- _TRY IT_: Decide whether each of these statements agrees with the message about the port 0x80 I/O delay override, answering yes or no and quoting the exact words that settle it: 1. The message was sent on a Thursday. 2. The BIOS on the laptops is trying to say that port 80 is free for others to use. 3. If the quirk-to-0xed or similar was to stay, DMI strings would be the better switching point.

- _EXERCISE TEXT_:
Re: [linux-kernel] Re: [PATCH] x86: provide a DMI based port 0x80I/O delay override.

From: David P. Reed
Date: Thu Jan 10 2008 - 09:43:22 EST



Rene Herman wrote:
On 10-01-08 01:37, Robert Hancock wrote:

I agree. In this case the BIOS on these laptops is trying to tell us "port 80 is used for our purposes, do not touch it". We should be listening.

Listening is fine but what are you going to do after you have listened? Right, not use port 0x80 but since that's the current idea anyway outside of legacy drivers, you don't actually need to listen.

If the quirk-to-0xed or similar was to stay, it's a much better switching point than DMI strings but if not, it's not actually important.
Well, I was just suggesting a warning that would come up when a driver that still used port 80 was initialized...
I think that is what Alan Cox and others suggest for legacy drivers that have worked - I agree that it may not be the right thing to screw them up, especially since my laptop, and probably most machines that might start using port 80 or other "legacy ports" won't ever need those drivers.

- _DATA PROVIDED_:
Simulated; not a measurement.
{"formula": "C7H12O10SZn", "space_group": "Cc", "property": "orbital make-up of the electronic states", "method": {"name": "r²SCAN+rVV10, with Löwdin's projections of the states", "program": "our DFT code", "known_error": "In our tests on 61 crystals, our DFT code and VASP agreed within 0.05 eV on a centre and 1 point on a share nine times in ten, but another choice of orbitals often changes a share by 10 to 60% of itself, and typically moves a centre by 0.1 eV, or by 0.3 for an early metal's d and 0.7 for a metal's p."}, "notes": ["Our DFT code projects the states on free atoms' orbitals, made orthogonal by Löwdin's method, and our own script averages over energy, so counts and shares are approximate.", "A shell's centre is the mean energy of the middle 80% of its filled states, over all its element's atoms, and its marks are the means around their 10% and 90% points. Its count includes its share of the bonds, so a formally empty shell has one too.", "In our tests against measurement (in arXiv:1505.05245 and arXiv:2007.11150), r²SCAN put the d states of Zn and Cd 1.6 to 3.2 eV too high.", "Energies are from the valence-band top, and states are counted down to −12 eV, or −17 for Zn 3d. A shell may have gaps between its marks, so its centre is a mean and needn't be a level. Weight in a distant band can pull a mark far out, and the centre too.", "The shares of the highest filled and the lowest empty state are means over any states that are degenerate with them. Those within 0.3 eV can differ, since a flatter band nearby can outweigh that state.", "The rest of the states lies in shells that aren't named, such as most elements' outer s, or in no orbital, as between the atoms. Most metals' empty p shells aren't projected on, so their neighbours' counts and shares take in part of that weight.", "The remaining notes are on the crystal's structure and ground state.", "The gap in r²SCAN+rVV10 is typically 20 to 30% too narrow, by our tests."], "caution": "Some of these results are doubtful; see the notes after them.", "structure": {"cell": {"a": 10.362, "b": 16.147, "c": 6.982, "beta": 94.62}, "sites": [["Zn", "4a", -0.0032, 0.1059, -0.0024], ["H", "4a", 0.0701, 0.392, 0.0202], ["H", "4a", 0.1013, 0.2476, 0.1181], ["H", "4a", 0.1018, 0.2501, 0.8906], ["H", "4a", 0.1604, 0.4686, 0.5793], ["H", "4a", 0.2544, 0.1365, 0.3063], ["H", "4a", 0.2805, 0.3306, 0.3217], ["H", "4a", 0.2949, 0.1383, 0.8708], ["H", "4a", 0.2904, 0.3446, 0.7], ["H", "4a", 0.3916, 0.4561, 0.8938], ["H", "4a", 0.3964, 0.3103, 0.2004], ["H", "4a", 0.4164, 0.3214, 0.8214], ["H", "4a", 0.4571, 0.4608, 0.1028], ["C", "4a", 0.0113, 0.4462, 0.9866], ["C", "4a", 0.0609, 0.4756, 0.5201], ["C", "4a", 0.1706, 0.0022, 0.2787], ["C", "4a", 0.3049, 0.0059, 0.8651], ["C", "4a", 0.3562, 0.0848, 0.9015], ["C", "4a", 0.3839, 0.0644, 0.4063], ["C", "4a", 0.4829, 0.0938, 0.976], ["O", "4a", 0.0975, 0.0607, 0.7649], ["O", "4a", 0.102, 0.2137, 0.0023], ["O", "4a", 0.1293, 0.2927, 0.3434], ["O", "4a", 0.133, 0.309, 0.6883], ["O", "4a", 0.1346, 0.0737, 0.2183], ["O", "4a", 0.3421, 0.1416, 0.3735], ["O", "4a", 0.3642, 0.3516, 0.2872], ["O", "4a", 0.3805, 0.3626, 0.7281], ["O", "4a", 0.4034, 0.4924, 0.006], ["O", "4a", 0.4448, 0.2523, 0.0081], ["S", "4a", 0.051, 0.3075, 0.5068]], "relaxed_in": "r²SCAN+rVV10", "starting_structure": "a measured one from the Crystallography Open Database"}, "values": {"filled_shells": {"Zn 3d": {"electrons_per_atom": 10.0, "centre_eV": -4.29, "lower_mark_eV": -5.9, "upper_mark_eV": -2.3}, "H 1s": {"electrons_per_atom": 0.4, "centre_eV": -7.03, "lower_mark_eV": -9.5, "upper_mark_eV": -3.7}, "C 2p": {"electrons_per_atom": 2.7, "centre_eV": -4.93, "lower_mark_eV": -9.9, "upper_mark_eV": -0.7}, "O 2p": {"electrons_per_atom": 4.9, "centre_eV": -4.22, "lower_mark_eV": -8.2, "upper_mark_eV": -1.4}, "S 3p": {"electrons_per_atom": 1.5, "centre_eV": -7.23, "lower_mark_eV": -10.2, "upper_mark_eV": -4.6}}, "shares_within_0.3_eV_of_the_valence_band_top_percent": {"C 2p": 67, "O 2p": 32, "the rest": 1}, "shares_within_0.3_eV_of_the_conduction_band_bottom_percent": {"C 2p": 76, "O 2p": 18, "the rest": 5}, "shares_of_the_highest_filled_state_percent": {"C 2p": 74, "O 2p": 24, "the rest": 1}, "shares_of_the_lowest_empty_state_percent": {"C 2p": 73, "O 2p": 20, "H 1s": 1, "the rest": 6}}, "ground_state": {"method": "r²SCAN+rVV10", "program": "our DFT code", "energy_above_hull_meV_per_atom": 108, "magnetic_order": "none"}, "notes_on_the_results": {"notes": ["What a shell has below the lowest energy that is counted, as in the 2s bands of N, O and F, is left out, so its count can be short. That limit may run through a band here, so the marks and centres of S 3p may depend on it."]}, "run_times": {"this_property": ["Our DFT code, r²SCAN+rVV10 single point with density of states (62 atoms, 36 k-points, 392-point k-mesh for the density of states): 3.8 min on 16 vCPUs (AMD EPYC)."]}}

- _EXERCISE OUTPUT_:
1. Yes: "Date: Thu Jan 10 2008"
2. No: "port 80 is used for our purposes, do not touch it"
3. No: "it's a much better switching point than DMI strings"